*Exercise prompt*: Of all the lines below, return only those starting with the line holding "We ran MACE-MPA-0" and going on through the line holding "Answer: electron effective mass 1.43", exactly as written.

*Stored data entries*:
···
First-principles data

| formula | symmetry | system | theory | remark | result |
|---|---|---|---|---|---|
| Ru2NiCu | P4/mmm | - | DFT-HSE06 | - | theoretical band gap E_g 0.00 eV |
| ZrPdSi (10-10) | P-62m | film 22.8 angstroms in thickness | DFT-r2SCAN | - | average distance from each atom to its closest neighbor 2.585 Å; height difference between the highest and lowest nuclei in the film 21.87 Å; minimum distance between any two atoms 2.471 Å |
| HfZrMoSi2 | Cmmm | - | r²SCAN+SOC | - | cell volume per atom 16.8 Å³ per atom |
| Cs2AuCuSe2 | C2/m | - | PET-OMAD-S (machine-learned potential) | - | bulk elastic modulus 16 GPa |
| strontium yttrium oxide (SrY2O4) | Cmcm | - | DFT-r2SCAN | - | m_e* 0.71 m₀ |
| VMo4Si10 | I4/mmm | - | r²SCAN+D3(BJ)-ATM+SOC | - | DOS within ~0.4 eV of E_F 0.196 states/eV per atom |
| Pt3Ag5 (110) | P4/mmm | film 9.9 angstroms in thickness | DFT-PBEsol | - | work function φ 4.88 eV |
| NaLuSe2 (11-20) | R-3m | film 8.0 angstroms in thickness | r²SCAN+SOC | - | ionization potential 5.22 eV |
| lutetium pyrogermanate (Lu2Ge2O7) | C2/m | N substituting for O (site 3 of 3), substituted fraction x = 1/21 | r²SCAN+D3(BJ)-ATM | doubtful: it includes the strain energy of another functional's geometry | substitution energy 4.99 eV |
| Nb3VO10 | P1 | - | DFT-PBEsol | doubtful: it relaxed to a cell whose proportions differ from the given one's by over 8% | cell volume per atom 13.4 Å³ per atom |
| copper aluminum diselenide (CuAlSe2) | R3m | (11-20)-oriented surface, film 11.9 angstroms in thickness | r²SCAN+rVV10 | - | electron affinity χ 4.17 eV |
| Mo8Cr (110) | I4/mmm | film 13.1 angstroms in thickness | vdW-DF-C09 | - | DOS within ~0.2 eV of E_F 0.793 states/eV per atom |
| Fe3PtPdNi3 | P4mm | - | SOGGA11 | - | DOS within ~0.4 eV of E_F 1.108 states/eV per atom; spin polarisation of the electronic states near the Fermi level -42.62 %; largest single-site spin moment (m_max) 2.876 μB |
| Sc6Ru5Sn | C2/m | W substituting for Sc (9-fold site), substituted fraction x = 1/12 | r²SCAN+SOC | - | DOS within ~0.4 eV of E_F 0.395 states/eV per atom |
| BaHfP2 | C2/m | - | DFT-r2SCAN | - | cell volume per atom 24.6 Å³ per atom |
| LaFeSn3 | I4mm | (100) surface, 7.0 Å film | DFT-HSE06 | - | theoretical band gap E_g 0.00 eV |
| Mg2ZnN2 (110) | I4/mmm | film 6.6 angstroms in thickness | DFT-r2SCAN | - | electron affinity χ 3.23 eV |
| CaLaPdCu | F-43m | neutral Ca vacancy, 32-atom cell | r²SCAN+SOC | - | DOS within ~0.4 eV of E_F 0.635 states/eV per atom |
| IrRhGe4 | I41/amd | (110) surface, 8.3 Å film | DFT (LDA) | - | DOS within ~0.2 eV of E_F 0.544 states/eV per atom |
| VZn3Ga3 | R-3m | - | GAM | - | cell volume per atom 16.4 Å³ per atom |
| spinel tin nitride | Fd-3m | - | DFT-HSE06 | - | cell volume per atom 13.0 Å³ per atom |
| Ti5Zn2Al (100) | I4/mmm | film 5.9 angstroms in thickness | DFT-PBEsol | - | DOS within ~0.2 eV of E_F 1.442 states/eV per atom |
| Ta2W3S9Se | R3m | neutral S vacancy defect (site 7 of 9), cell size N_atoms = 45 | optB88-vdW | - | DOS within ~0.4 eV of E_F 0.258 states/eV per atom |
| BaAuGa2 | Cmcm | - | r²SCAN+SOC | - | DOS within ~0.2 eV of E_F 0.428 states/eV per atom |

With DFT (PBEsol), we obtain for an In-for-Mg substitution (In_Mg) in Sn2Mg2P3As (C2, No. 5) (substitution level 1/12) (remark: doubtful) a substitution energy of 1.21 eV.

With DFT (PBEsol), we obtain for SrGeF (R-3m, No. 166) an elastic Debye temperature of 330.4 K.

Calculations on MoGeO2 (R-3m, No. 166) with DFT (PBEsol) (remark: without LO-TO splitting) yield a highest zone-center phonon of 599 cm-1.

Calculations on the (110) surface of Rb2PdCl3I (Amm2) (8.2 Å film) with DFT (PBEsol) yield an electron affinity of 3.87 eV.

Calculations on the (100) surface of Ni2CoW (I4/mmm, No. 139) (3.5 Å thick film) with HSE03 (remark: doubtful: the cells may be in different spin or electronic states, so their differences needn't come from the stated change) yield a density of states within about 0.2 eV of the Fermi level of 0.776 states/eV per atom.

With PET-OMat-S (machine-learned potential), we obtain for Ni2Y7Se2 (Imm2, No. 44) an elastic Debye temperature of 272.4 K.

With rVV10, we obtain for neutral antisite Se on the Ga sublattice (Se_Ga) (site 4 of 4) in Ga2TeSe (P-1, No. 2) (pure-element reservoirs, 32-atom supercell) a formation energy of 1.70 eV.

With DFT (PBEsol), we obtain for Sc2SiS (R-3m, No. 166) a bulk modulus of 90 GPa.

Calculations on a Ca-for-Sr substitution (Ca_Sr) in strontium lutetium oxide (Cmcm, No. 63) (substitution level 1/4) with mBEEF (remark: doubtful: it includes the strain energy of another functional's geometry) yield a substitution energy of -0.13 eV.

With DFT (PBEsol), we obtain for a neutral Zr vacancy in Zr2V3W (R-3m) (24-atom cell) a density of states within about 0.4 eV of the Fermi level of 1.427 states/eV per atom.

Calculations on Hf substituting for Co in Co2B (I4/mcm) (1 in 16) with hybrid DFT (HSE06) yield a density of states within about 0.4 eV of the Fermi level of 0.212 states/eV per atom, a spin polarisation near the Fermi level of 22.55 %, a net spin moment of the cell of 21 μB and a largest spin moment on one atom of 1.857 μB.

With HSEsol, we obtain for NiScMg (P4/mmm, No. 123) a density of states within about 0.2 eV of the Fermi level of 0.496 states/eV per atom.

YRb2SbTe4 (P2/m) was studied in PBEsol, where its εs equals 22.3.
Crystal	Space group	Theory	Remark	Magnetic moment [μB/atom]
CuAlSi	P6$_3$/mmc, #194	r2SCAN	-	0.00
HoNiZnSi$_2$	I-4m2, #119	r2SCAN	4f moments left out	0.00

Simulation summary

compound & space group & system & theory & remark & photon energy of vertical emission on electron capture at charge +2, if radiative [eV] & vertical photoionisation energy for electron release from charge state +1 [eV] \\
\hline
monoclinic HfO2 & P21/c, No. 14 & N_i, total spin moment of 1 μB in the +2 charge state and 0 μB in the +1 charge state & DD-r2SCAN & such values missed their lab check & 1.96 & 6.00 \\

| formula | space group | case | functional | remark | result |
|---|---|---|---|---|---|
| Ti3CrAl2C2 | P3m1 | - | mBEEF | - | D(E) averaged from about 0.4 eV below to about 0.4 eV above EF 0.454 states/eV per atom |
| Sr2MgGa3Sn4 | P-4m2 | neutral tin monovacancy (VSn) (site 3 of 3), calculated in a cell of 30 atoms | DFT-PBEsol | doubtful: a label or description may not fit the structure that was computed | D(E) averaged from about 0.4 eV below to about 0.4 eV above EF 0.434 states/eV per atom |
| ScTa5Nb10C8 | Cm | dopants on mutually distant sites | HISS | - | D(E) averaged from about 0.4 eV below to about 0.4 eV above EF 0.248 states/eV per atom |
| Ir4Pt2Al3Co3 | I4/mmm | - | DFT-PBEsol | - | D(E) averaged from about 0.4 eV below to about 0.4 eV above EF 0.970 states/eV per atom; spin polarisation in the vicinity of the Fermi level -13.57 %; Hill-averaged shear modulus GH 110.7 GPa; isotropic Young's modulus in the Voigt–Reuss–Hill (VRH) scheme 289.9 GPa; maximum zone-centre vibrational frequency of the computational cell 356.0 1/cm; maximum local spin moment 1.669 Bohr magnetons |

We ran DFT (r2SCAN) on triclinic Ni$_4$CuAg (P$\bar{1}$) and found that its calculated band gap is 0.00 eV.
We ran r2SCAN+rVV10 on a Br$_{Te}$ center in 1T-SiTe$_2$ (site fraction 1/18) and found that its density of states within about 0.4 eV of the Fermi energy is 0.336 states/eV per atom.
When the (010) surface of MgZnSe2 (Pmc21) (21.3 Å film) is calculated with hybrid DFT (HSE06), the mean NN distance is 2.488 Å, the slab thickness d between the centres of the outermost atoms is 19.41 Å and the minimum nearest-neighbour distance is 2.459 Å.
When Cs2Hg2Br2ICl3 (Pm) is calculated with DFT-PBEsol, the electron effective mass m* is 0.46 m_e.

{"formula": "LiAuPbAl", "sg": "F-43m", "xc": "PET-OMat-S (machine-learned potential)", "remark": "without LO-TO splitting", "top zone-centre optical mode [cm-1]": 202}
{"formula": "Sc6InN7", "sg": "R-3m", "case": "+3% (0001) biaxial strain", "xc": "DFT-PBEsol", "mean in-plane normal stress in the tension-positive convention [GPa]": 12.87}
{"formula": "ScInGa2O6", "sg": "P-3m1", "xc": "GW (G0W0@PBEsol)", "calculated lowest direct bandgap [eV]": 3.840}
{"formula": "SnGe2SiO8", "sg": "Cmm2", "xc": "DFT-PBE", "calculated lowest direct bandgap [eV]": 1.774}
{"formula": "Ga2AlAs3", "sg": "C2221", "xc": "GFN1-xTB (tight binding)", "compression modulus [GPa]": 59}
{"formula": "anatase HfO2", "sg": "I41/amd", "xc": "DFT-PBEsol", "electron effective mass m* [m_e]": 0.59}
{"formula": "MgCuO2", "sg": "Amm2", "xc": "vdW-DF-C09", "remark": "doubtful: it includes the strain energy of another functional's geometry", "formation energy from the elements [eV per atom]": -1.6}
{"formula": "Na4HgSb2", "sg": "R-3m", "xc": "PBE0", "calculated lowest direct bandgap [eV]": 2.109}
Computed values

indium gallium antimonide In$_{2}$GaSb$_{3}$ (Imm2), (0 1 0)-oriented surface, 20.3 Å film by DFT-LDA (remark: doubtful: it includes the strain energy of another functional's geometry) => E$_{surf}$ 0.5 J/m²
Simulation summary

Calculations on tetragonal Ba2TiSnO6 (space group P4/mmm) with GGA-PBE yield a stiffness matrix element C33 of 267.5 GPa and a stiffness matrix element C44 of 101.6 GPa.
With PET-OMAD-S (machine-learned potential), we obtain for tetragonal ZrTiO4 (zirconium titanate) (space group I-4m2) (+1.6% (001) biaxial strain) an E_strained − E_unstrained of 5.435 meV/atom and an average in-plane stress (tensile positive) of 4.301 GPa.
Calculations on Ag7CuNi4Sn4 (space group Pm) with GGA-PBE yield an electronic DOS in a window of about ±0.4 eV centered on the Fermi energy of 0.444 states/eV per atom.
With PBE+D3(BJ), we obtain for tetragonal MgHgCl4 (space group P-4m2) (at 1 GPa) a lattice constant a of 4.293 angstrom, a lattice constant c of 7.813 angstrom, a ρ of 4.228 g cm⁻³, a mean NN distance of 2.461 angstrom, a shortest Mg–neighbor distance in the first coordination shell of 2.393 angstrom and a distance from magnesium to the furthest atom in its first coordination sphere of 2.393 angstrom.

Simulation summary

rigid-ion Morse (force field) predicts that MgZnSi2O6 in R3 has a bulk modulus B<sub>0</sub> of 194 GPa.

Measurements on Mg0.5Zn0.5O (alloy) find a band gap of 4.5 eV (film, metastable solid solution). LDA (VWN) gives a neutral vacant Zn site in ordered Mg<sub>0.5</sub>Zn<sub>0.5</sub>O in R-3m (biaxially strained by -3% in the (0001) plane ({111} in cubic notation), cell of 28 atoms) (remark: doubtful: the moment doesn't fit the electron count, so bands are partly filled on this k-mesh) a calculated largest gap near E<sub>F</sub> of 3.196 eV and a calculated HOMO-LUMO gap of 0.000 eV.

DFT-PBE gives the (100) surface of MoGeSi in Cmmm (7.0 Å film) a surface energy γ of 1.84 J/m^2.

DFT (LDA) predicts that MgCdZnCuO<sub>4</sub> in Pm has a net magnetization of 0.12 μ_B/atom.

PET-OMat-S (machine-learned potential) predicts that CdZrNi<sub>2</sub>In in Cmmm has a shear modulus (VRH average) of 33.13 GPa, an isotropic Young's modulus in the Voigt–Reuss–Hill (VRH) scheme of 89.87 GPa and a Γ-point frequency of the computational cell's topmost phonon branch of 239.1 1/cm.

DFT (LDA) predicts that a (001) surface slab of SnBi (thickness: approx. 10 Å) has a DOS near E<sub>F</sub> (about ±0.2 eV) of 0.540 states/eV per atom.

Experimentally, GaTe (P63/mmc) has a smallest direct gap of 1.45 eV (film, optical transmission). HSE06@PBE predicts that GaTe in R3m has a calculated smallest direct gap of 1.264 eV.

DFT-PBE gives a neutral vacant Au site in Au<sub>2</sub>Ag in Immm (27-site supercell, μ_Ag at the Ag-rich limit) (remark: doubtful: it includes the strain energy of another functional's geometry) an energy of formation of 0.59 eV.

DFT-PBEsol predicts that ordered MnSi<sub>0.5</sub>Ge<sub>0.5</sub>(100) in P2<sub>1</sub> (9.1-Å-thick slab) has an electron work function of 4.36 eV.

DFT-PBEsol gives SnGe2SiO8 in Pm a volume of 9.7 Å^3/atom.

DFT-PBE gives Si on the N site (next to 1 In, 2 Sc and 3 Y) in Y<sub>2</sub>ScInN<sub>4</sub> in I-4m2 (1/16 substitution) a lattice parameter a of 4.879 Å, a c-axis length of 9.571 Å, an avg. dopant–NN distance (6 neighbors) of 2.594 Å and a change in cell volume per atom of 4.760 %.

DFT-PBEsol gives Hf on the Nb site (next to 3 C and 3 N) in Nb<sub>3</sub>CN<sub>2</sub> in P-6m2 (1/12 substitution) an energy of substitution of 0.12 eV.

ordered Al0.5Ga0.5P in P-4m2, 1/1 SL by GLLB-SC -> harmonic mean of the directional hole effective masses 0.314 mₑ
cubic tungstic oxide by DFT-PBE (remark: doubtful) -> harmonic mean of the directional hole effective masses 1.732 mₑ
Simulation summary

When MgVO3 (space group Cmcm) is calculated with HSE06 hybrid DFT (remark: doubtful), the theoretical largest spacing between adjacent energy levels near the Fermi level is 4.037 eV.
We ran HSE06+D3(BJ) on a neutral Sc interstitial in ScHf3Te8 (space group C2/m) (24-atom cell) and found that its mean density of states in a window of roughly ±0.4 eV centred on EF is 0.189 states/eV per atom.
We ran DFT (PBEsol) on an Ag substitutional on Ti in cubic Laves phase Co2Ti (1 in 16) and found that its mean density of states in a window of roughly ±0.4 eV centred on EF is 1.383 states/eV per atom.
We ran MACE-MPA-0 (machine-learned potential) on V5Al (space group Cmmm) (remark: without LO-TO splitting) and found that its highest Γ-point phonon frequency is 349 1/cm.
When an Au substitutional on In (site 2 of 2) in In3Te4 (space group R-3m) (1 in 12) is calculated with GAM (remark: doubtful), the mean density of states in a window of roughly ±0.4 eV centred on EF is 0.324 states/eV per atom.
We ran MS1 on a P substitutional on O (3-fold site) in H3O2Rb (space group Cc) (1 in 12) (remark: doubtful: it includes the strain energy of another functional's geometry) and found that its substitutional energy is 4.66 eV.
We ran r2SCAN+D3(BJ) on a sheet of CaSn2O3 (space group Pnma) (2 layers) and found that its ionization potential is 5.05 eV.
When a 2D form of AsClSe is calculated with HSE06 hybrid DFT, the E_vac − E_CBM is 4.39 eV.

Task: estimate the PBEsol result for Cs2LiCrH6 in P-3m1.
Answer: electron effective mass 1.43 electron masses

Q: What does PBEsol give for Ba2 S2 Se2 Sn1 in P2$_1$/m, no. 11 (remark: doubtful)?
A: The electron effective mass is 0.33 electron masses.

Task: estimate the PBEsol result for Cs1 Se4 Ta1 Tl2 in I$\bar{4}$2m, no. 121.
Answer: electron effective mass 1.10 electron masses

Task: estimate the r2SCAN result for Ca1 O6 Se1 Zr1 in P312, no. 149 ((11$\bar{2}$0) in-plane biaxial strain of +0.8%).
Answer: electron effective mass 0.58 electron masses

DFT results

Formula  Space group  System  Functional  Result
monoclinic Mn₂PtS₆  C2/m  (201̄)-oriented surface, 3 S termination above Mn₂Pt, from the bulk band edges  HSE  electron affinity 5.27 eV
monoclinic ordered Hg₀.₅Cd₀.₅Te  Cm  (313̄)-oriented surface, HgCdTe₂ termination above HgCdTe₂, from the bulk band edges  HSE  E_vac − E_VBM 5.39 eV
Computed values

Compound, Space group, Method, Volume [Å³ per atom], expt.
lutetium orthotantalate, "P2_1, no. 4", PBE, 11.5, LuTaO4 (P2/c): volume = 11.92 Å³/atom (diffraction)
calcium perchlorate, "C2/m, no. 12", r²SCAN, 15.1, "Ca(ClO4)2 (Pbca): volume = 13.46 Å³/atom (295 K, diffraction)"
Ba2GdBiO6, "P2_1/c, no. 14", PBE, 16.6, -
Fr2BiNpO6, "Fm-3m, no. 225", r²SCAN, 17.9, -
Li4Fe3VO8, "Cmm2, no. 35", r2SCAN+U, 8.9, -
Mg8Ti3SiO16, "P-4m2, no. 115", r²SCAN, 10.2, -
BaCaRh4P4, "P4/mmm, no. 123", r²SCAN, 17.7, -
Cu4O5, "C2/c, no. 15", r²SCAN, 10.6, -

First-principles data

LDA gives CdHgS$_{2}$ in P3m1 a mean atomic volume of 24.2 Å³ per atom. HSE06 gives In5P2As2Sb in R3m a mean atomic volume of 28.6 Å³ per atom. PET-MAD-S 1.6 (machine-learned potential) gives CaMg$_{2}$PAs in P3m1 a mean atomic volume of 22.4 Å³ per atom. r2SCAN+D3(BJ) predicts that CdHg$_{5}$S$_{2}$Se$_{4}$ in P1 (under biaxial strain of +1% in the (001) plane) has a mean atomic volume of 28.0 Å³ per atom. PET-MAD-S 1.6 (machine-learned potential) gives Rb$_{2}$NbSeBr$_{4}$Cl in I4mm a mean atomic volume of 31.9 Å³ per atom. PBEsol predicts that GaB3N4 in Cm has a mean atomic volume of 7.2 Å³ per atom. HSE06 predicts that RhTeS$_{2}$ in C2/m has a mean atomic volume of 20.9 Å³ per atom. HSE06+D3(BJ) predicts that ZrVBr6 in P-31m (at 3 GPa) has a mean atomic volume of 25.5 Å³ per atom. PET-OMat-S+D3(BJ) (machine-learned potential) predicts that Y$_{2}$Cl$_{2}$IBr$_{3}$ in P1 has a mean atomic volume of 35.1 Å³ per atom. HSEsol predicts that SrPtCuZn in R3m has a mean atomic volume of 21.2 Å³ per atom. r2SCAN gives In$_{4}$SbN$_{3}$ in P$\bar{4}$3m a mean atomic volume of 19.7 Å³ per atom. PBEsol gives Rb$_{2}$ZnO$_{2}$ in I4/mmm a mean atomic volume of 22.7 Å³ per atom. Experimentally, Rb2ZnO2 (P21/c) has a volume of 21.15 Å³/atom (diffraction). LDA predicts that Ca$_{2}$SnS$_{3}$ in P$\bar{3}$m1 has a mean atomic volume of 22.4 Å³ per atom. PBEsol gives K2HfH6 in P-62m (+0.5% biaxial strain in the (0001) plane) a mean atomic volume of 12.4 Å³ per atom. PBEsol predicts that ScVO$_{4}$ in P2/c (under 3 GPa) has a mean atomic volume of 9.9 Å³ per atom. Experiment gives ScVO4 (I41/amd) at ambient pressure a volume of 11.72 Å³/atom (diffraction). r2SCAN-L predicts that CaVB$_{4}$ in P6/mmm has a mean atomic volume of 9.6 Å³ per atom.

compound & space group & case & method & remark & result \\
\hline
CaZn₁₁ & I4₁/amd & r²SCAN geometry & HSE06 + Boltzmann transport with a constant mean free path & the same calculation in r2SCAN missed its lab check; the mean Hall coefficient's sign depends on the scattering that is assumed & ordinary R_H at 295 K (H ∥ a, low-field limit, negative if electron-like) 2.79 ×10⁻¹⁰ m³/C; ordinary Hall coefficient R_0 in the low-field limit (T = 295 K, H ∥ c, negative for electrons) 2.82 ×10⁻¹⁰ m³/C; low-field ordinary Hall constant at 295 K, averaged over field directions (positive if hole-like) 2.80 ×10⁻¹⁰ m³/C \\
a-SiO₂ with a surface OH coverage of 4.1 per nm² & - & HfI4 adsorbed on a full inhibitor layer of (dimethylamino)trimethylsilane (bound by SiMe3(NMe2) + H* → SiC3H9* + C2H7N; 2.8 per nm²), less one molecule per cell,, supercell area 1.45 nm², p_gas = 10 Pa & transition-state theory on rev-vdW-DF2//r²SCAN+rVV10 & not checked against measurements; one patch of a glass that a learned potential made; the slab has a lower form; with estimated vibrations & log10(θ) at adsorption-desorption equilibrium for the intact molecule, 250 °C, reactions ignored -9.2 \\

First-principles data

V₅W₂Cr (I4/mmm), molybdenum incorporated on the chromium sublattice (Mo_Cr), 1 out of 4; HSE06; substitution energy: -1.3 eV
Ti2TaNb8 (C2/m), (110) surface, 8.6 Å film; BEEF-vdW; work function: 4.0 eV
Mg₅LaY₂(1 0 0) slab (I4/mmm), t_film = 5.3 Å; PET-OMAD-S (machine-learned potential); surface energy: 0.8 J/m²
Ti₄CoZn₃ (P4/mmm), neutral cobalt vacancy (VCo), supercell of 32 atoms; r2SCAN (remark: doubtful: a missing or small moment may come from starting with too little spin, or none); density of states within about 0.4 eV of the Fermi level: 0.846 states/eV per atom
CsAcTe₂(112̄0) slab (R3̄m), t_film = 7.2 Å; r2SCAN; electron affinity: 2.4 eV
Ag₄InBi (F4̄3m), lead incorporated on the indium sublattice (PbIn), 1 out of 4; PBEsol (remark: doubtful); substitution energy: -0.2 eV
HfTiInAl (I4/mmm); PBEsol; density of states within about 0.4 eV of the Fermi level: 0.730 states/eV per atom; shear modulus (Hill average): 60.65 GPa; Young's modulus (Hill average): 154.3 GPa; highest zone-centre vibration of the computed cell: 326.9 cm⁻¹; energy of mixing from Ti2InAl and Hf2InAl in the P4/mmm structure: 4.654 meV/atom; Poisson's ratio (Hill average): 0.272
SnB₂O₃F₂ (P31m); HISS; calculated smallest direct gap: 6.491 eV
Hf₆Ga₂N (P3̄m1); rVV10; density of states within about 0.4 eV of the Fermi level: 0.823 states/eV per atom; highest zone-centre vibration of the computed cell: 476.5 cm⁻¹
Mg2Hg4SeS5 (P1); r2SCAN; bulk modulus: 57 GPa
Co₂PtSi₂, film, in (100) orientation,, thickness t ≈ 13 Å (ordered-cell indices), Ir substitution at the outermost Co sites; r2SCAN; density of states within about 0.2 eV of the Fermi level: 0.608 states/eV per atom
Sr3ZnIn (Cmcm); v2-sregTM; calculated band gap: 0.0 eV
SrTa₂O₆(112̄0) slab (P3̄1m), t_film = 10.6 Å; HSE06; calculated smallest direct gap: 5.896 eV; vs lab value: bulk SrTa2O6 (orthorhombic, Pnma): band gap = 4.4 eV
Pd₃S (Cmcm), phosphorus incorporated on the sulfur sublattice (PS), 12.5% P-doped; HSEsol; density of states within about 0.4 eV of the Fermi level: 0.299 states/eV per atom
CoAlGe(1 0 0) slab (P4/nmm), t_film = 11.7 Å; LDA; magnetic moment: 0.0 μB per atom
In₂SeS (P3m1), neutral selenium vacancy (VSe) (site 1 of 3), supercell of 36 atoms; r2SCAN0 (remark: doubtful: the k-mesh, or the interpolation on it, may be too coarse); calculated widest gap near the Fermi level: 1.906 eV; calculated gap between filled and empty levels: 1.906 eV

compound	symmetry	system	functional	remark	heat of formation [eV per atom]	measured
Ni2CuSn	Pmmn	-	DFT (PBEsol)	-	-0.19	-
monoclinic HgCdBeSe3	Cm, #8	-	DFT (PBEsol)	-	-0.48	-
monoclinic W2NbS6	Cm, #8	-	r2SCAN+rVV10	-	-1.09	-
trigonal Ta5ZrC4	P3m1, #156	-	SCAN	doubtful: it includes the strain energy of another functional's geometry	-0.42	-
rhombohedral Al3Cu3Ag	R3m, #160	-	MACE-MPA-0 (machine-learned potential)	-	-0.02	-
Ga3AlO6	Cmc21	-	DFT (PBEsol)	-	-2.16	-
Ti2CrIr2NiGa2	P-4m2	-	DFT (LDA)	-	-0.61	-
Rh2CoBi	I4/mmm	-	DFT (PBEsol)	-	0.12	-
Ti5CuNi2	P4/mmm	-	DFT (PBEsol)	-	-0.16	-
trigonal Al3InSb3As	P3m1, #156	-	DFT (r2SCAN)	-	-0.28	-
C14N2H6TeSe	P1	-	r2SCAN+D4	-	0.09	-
···
*Answer for this exercise*:
We ran MACE-MPA-0 (machine-learned potential) on V5Al (space group Cmmm) (remark: without LO-TO splitting) and found that its highest Γ-point phonon frequency is 349 1/cm.
When an Au substitutional on In (site 2 of 2) in In3Te4 (space group R-3m) (1 in 12) is calculated with GAM (remark: doubtful), the mean density of states in a window of roughly ±0.4 eV centred on EF is 0.324 states/eV per atom.
We ran MS1 on a P substitutional on O (3-fold site) in H3O2Rb (space group Cc) (1 in 12) (remark: doubtful: it includes the strain energy of another functional's geometry) and found that its substitutional energy is 4.66 eV.
We ran r2SCAN+D3(BJ) on a sheet of CaSn2O3 (space group Pnma) (2 layers) and found that its ionization potential is 5.05 eV.
When a 2D form of AsClSe is calculated with HSE06 hybrid DFT, the E_vac − E_CBM is 4.39 eV.

Task: estimate the PBEsol result for Cs2LiCrH6 in P-3m1.
Answer: electron effective mass 1.43 electron masses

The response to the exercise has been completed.